I am an Air Force Reserve officer currently assigned to the 310th Space Wing’s Headquarters Reserve National Security Space Institute (and have been in the Air Force for 17 years, 11 of which have been solely with GPS).  I have been blessed to work GPS operations, modernization, navigation warfare, weapons and tactics, evaluations and now education and training.  Similarly, our team of 47 reservists at the RNSSI is filled with similar stories, to include many with advanced science, technology, engineering and mathematics degrees as well as depth and breadth of industry experience across the gamut of space systems.  We are all advanced graduates in our space mission areas and feel strong conviction to serve both our community and country.  Our calling is to give space professionals in AFSPC unsurpassed knowledge and skills on space systems, threats and the space environment in the contested, degraded, and operationally limited space domain.
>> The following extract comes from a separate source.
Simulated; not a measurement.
{"formula": "Fr2LiCrCl6", "space_group": "P-3m1", "property": "magnetic ground state among collinear orders", "method": {"name": "r²SCAN+U+rVV10 (U = 1 eV on Cr)", "program": "dft", "known_error": "On oxides and halides with a U in our tests, it told rightly whether a magnet has a net moment or is an antiferromagnet in 158 of 184, missed measured ordered moments by 0.3 μB on average, and gave an order to 10 of 11 that really have none."}, "notes": ["The moments are spins alone, and a site's is that within a sphere whose radius is about 0.4 of its atom's shortest bond.", "The values with spin–orbit coupling rest on a further run, with no atom moved and the spins started along c. All the others leave it out.", "Nearly all the compounds of Fr from which the hull is built are copies of like elements' compounds, so a missing competing phase is likelier than usual.", "In our tests on five chlorides and bromides, the gap in r²SCAN with a U was up to 1.5 eV too narrow."], "caution": "Some of these results are doubtful; see the notes after them.", "structure": {"cell": {"a": 7.225, "c": 6.005}, "sites": [["Fr", "2d", "1/3", "2/3", 0.2391], ["Li", "1a", 0, 0, 0], ["Cr", "1b", 0, 0, 0.5], ["Cl", "6i", 0.1532, 0.8468, 0.7309]], "relaxed_in": "r²SCAN+U+rVV10 (U = 1 eV on Cr)", "starting_structure": "a guess, made by putting other elements into another crystal's structure, with its cell estimated from like compounds, by learned potentials and a fit to DFT's volumes"}, "values": {"magnetic_order": "antiferromagnetic", "kind_of_order_is_decided_in_this_method": true, "net_moment_μB_per_formula_unit": 0.0, "site_moments_μB": {"Cr": [2.74, -2.74]}, "with_spin_orbit": {"sizes_of_spin_moments_μB": {"Cr": 2.74}}, "without_it_on_the_same_k_points": {"sizes_of_spin_moments_μB": {"Cr": 2.74}}, "list_of_orders": [{"order": "the ground state's order (spins opposed in all of the Cr–Cr pairs at 6.01 Å and 2/3 at 7.22 Å)", "energy_meV_per_magnetic_atom": -1.0}, {"order": "spins opposed in all of the Cr–Cr pairs at 6.01 Å and none at 7.22 Å", "energy_meV_per_magnetic_atom": -0.5}, {"order": "spins opposed in none of the Cr–Cr pairs at 6.01 Å and 2/3 at 7.22 Å", "energy_meV_per_magnetic_atom": -0.4}, {"order": "parallel spins", "energy_meV_per_magnetic_atom": 0}]}, "ground_state": {"method": "r²SCAN+U+rVV10", "program": "dft", "energy_above_hull_meV_per_atom": 0}, "notes_on_the_results": {"notes": ["By their coarse meshes of k-points, the list's energies can be several meV off.", "Spins are opposed in all of the Cr–Cr pairs at 6.01 Å and in 2/3 at 7.22 Å. The spins form alternating (011) layers, 4.3 Å apart. With its spins parallel, the net moment is 3.00 μB per formula unit, which counts the spin outside the spheres too.", "This is the lowest state found from five collinear starts. The list's distances and energies, per Cr, are from rougher runs with fewer k-points, on the structure relaxed from parallel spins. With the full k-points, and relaxed only where that promised a gain, this state lies 1.0 meV per Cr below parallel spins. Relaxing this order promised next to no gain, so its structure is the one to which the parallel start relaxed. The list leaves out the state without moments, which lies at +3389."]}}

As the HQ RNSSI Chief of the Space Curriculum Research and Development Division, I immediately put my team into action, building bridges and new curriculum alongside active duty, Reserve and contractor instructors at the Space Education and Training Center.  Knowing status quo was not an acceptable course of action, we decided to tackle advanced CDO education with elements of the live, virtual, constructive, or LVC, training model.  Without a budget, we rescued $30,000 of discarded equipment and received a generous donation of Defense Advanced GPS Receivers worth over $50,000 from the Joint Navigation Warfare Center.  We were even blessed with the opportunity to work with the Army Future Warfare Center Battlelab to build a GPS receiver that would allow us to harvest raw, live navigation and timing data.  The goal is to have the students reach a more advanced level of learning by conducting mission planning, deploy to a degraded PNT environment, conduct analysis and debrief.  We call it the GPS CDO Lab.
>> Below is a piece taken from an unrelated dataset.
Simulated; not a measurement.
{"formula": "V2CrZn", "space_group": "P4/mmm", "property": "orbital make-up of the electronic states", "method": {"name": "r²SCAN, with Löwdin's projections of the states", "program": "our DFT code", "known_error": "In our tests on 61 crystals, our DFT code and VASP agreed within 0.05 eV on a centre and 1 point on a share nine times in ten, but another choice of orbitals often changes a share by 10 to 60% of itself, and typically moves a centre by 0.1 eV, or by 0.3 for an early metal's d and 0.7 for a metal's p."}, "notes": ["Our DFT code projects the states on free atoms' orbitals, made orthogonal by Löwdin's method, and our own script averages over energy, so counts and shares are approximate.", "A shell's centre is the mean energy of the middle 80% of its filled states, over all its element's atoms, and its marks are the means around their 10% and 90% points. Its count includes its share of the bonds, so a formally empty shell has one too.", "In our tests against measurement (in arXiv:1505.05245 and arXiv:2007.11150), r²SCAN put the d states of Zn and Cd 1.6 to 3.2 eV too high.", "Energies are from the Fermi level, and states are counted down to −17 eV. A shell may have gaps between its marks, so its centre is a mean and needn't be a level. Weight in a distant band can pull a mark far out, and the centre too.", "Densities of states are of both spins, and are converged to about 5%, except beside narrow peaks and in dips. Those at the Fermi level are averaged over about 0.1 eV, so beside a steep edge they take in its tail.", "The rest of the states lies in shells that aren't named, such as most elements' outer s, or in no orbital, as between the atoms. Most metals' empty p shells aren't projected on, so their neighbours' counts and shares take in part of that weight.", "The remaining notes are on the crystal's structure and ground state.", "r²SCAN puts the magnetic metals Cr, Fe and Co too low in energy beside many of their compounds, so one that has been made can seem unstable, most of all where that element is among its competing phases."], "caution": "The crystal's structure or ground state is in some doubt; see the notes after the results.", "structure": {"cell": {"a": 2.962, "c": 5.896}, "sites": [["V", "2g", 0, 0, 0.2282], ["Cr", "1c", 0.5, 0.5, 0], ["Zn", "1d", 0.5, 0.5, 0.5]], "relaxed_in": "r²SCAN", "starting_structure": "a calculated one from the Alexandria database"}, "values": {"filled_shells": {"V 3d": {"electrons_per_atom": 4.0, "centre_eV": -1.73, "lower_mark_eV": -3.7, "upper_mark_eV": -0.4}, "Cr 3d": {"electrons_per_atom": 5.3, "centre_eV": -1.85, "lower_mark_eV": -3.3, "upper_mark_eV": -0.7}, "Zn 3d": {"electrons_per_atom": 9.9, "centre_eV": -7.24, "lower_mark_eV": -7.5, "upper_mark_eV": -6.9}}, "states_at_the_fermi_level_per_eV_per_atom": 0.26, "mean_states_per_eV_per_atom_in_ranges_from_the_fermi_level": {"−1.5 to 0 eV": 1.13, "−0.3 to 0 eV": 0.62, "0 to 0.3 eV": 0.31, "0 to 1.5 eV": 0.96}, "shares_at_the_fermi_level_percent": {"V 3d": 57, "Cr 3d": 14, "Zn 3d": 1, "the rest": 28}, "states_at_the_fermi_level_per_eV_per_atom_of_its_element": {"V 3d": 0.3, "Cr 3d": 0.15, "Zn 3d": 0.007}}, "ground_state": {"method": "r²SCAN", "program": "our DFT code", "energy_above_hull_meV_per_atom": 67, "magnetic_order": "antiferromagnetic"}, "notes_on_the_results": {"notes": ["Within 1.5 eV of the Fermi level the density of states, per eV and atom and averaged over about 0.1 eV, is highest (1.78) at +1.25 eV. Within 1.5 eV of the Fermi level it is lowest (0.24) at +0.05 eV.", "The remaining notes are on the crystal's structure and ground state.", "DFT often gives a metal weak moments that the real one lacks, so this one's may not be real."]}, "run_times": {"this_property": ["Our DFT code, r²SCAN single point with density of states (4 atoms, 864 k-points, 5,324-point k-mesh for the density of states, spin-polarised): 81 s on 4 vCPUs (AMD EPYC)."]}}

A key element in development of the new curriculum was academia.  We first reached out to the highly distinguished Professor Per Enge of the GPS Laboratory at Stanford University, who fielded the first ever Massive Open Online Course for GPS.  We requested the use of his distance learning materials to ensure our student base had accessible, advanced tools to baseline their knowledge base before arriving to our in residence Navigation Operations Advanced Course.  He graciously obliged, giving us a no-cost, yet advanced, training tool.  The next step was to create curriculum for the live-sky lab modules and ensure they were properly vetted.  We reached out to Professor Dennis Akos from University of Colorado, Boulder, whose research has demonstrated the ability to detect, locate and mitigate GPS spoofing through design elements in software and hardware Global Navigation Satellite System receivers.  He, along with other professors and subject matter experts reviewed the GPS CDO Lab material and offered their astute academic advice, ensuring the accuracy and raising the bar for the lesson material even further.  Five of them even volunteered their time to be guest speakers in our courses, sharing cutting edge research with future space cadre.
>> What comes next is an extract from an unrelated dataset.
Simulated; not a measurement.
{"formula": "YFePd6", "space_group": "P4/mmm", "property": "Bader charges", "method": {"name": "r²SCAN, with Bader's analysis of the density", "program": "our DFT code", "known_error": "In our tests on over 100 crystals, our DFT code's and VASP's mean charges of an element differed by 0.01 e in the median, and by about 0.3 e at most, in perchlorates, where our DFT code's match a calculation with all the electrons."}, "notes": ["Sites are numbered by element in the order of the structure's list, and are given only where an element's atoms differ by 0.05 e or more.", "A Bader charge is not an oxidation state: in a salt it's usually smaller, and in an alloy it also counts how the atoms share the space.", "Our own script averages the atoms' charges, and gives any maximum of the density on a bond between two like atoms of a non-metal or metalloid to those atoms.", "Electrons between the atoms, as in an electride, count as an atom's unless the density has a maximum there.", "The remaining notes are on the crystal's structure and ground state.", "r²SCAN puts the magnetic metals Cr, Fe and Co too low in energy beside many of their compounds, so one that has been made can seem unstable, most of all where that element is among its competing phases.", "r²SCAN can give a metal moments that are too large, or that the real one lacks, and can choose the wrong order."], "values": {"mean_charges_e": {"Y": 1.73, "Fe": 0.85, "Pd": -0.43}, "charges_of_unlike_sites_e": {"Pd1": -0.61, "Pd2": -0.24, "Pd3": -0.43}, "mean_basin_volumes_Å3": {"Y": 13.0, "Fe": 11.0, "Pd": 17.1}}, "structure": {"cell": {"a": 4.002, "c": 7.897}, "sites": [["Y", "1a", 0, 0, 0], ["Fe", "1b", 0, 0, 0.5], ["Pd", "1c", 0.5, 0.5, 0], ["Pd", "1d", 0.5, 0.5, 0.5], ["Pd", "4i", 0, 0.5, 0.2687]], "relaxed_in": "r²SCAN", "starting_structure": "a calculated one from the Alexandria database"}, "ground_state": {"method": "r²SCAN", "program": "our DFT code", "energy_above_hull_meV_per_atom": 31, "magnetic_order": "ferromagnetic"}, "run_times": {"this_property": ["Our DFT code, r²SCAN single point with Bader charges (8 atoms, 784 k-points, spin-polarised): 1.7 min on 4 vCPUs (AMD EPYC)."]}}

Curriculum development wouldn’t be complete without strong working relationships with our primary stakeholders, the 2nd Space Operations Squadron and their Reserve Associate Unit, 19th Space Operations Squadron.  Early on in the process, 2nd SOPS and 19th SOPS commanders, Lt. Col. Todd Benson and Lt. Col. Samuel Baxter, along with their subject matter expert operators, provided invaluable inputs into the development process through frequent, open communication.  The 19th SOPS even provided a team of representative students to participate in the first GPS CDO Lab trial.  With all the kinks ironed out, the lab went live in the July 2016, and in one of our student’s words, was “highly effective [at] driving home many of the [CDO] concepts.”

This advanced curriculum research and development success story has gone far beyond one lesson.  It has led to several successful branches and sequels:  Five new radio frequency signal processing and cryptography tools, a real-world GPS threat detection and mitigation development initiative, and five additional LVC lab modules in the cue aimed at other mission areas.  More importantly, this one initiative has brought together members from Space and Missile Systems Center, the Joint Navigation Warfare Center, Army Future Warfare Center, and the both the 50th and 310th Space Wings to build something bigger than any of us:  the foundation and momentum to transform how we train our people to be effective in the space domain.